If the person you’re shopping for has the time, energy, and willpower, America’s Test Kitchen offers a robust virtual cooking school for home cooks. With more than 230 courses, ranging from knife skills and plant-based meals to an entire class dedicated to cooking every type of egg, this online cooking school is helpful for cooking enthusiasts of all skill levels. A gift membership gives your loved one unlimited access to every course for a full year and lets them choose to work with an instructor or on their own time at their own pace.
Food prep almost always involves an element of food waste. Thankfully, things like vegetable scraps, fruit peels, and even coffee grounds can be composted. Consider gifting your loved ones a small kitchen compost bin to reduce food waste and create healthy soil (which is, incidentally, perfect for using in an herb garden.) They can also use this helpful website to find their nearest compost dropoff location.
Since I own a cat that eats every single plant I bring inside the house and I don’t have a backyard, unfortunately, this is not an option for me. But if the person you’re buying for has a place for a small outdoor garden or a cat who’s significantly better behaved than mine, you can consider gifting them an herb garden. If they’re looking for a gardening project, you could give them seeds and the necessary supplies to start their herbs from scratch, or if you want something less intensive, you could get them a single pre-planted pot of their favorite herb to keep on their kitchen windowsill. If you want to further minimize the margin of error, AeroGarden makes a countertop garden kit that fully automates the entire process.

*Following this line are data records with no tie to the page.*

We ran GGA-PBEsol on orthorhombic V5Si [Cmmm] and found that its average volume per atom is 12.8 Å3/atom.
We ran GGA-PBEsol on tetragonal MnCoNi2 [I4/mmm] and found that its electronic density of states near the Fermi level (within about 0.2 eV) is 1.373 states/eV per atom, its Fermi-surface average of vF is 1.983 10⁵ m/s, its spin polarisation near the Fermi level is 30.38 %, its isotropic shear modulus μ (Hill approximation) is 106.2 GPa, its polycrystalline Young's modulus (Hill) is 270.6 GPa and its elastic stiffness constant C11 is 255.8 GPa.
When a neutral platinum vacancy (next to 4 Mg and 5 Sc) in orthorhombic MgSc3Pt2 [Pmc2_1] (24-atom cell, μi = μi(pure element)) is calculated with r²SCAN, the E_form is 3.36 eV.
When a neutral palladium vacancy (next to 9 Pd and 3 Rh) in rhombohedral RhPd4 [R-3m] (periodic cell with 35 atoms) is calculated with r²SCAN, the avg. 1NN radial relaxation around the defect (+ outward, − inward) is -0.053 Å and the maximum atomic displacement in the host lattice is 0.075 Å.
We ran HSE on substitutional sodium on the calcium site in a sheet of CaTlBr3 (1 out of 6) and found that its lattice parameter a is 4.311 Å, its length of lattice vector b is 11.94 Å, its out-of-plane distance between the outermost atoms is 4.446 Å, its average of the 6 shortest interatomic distances from the doping site is 3.006 Å and its areal strain based on area per atom is -1.142 %.
We ran GGA-PBEsol on a neutral Ge-on-P antisite in AuGeP2 [I-42d] (32-atom cell, from the pure elements) and found that its E_form is 0.18 eV.
We ran optB88-vdW on Cd3SnS4 [P4/mmm] and found that its electronic density of states near the Fermi level (within about 0.4 eV) is 0.126 states/eV per atom.
When Be4SeO7 [R3] is calculated with MS2, the calculated band gap Eg is 3.69 eV.
When tetragonal spinel MnV2O4 [I4_1/amd] is calculated with r2SCAN+rVV10 (remark: not the ground state), the spin polarisation near the Fermi level is 98.95 % and the maximum site-projected spin moment is 4.137 μB. Measurements on MnV2O4 (Fd-3m) find an ordered moment of 4.2 μB (for Mn, roughly, at 5 K, by neutron diffraction, on a powder).
We ran GGA-PBEsol on the (11-20) surface of V3CoNi2Si3 [P3m1] (3.7 Å film) and found that its E_vac − EF is 4.60 eV.
We ran N12 on a (100)-oriented surface of orthorhombic Sc3Se2S [Immm] (film 9.4 angstroms in thickness) and found that its E_vac − EF is 2.83 eV.
We ran r2SCAN+D4 on tetragonal SrCaMg4Ag8 [P4/mmm] and found that its electronic density of states near the Fermi level (within about 0.4 eV) is 0.349 states/eV per atom.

Listen, I’ve shit-talked the New York Times a lot in the past, and I’m sure I’ll do it again in the future. Despite my love/hate relationship with the Times, I have found some of my favorite recipes of all time through NYT Cooking—like these soy-ginger meatballs I’ve made at least 20 times in the last year. While many smaller publications struggle to stay afloat, the New York Times absolutely doesn’t need your financial support. But if you’ve already supported your favorite independent publications—like Bitch Media for example—by donating, purchasing subscriptions, and joining our monthly membership program, then give your loved ones the gift of the best meatballs I’ve ever had.
Like Food Network’s Alton Brown—who we unfortunately no longer stan—I love a multitasker. I’m obsessed with my airfryer and its various functions (it can airfry, bake, broil, toast bread and bagels, and more!) I am strongly considering investing in an Instant Pot for all my pressure cooker, slow cooker, and soup-related needs. And because I’m Asian, I’ve always owned a rice cooker. I eat rice with almost every meal, so I value the ability to make the perfect pot of unsupervised rice whenever I want (which then lets me focus my energy on the main course.) Plus, basic rice cookers are really affordable. You can get them for as little as $15 and in a variety of sizes. I’ve been using this eight-cup model from Aroma for nearly four years (and my family has had cheap rice cookers that have lasted decades.)
People of color have been calling out the whiteness of the food industry for years, but with the fall of Bon Appétit and the controversy surrounding Alison Roman, 2020 really feels like a year of reckoning. If your intended giftee cares about racial justice (or if you do), might I suggest a cookbook by someone who isn’t white? Former Bon Appétit writer and video star Priya Krishna’s 2019 cookbook, Indian-ish: Recipes and Antics from a Modern American Family, is a good place to start, as is James Beard Award-winner Toni Tipton-Martin’s Jubilee: Recipes from Two Centuries of African American Cooking (2019).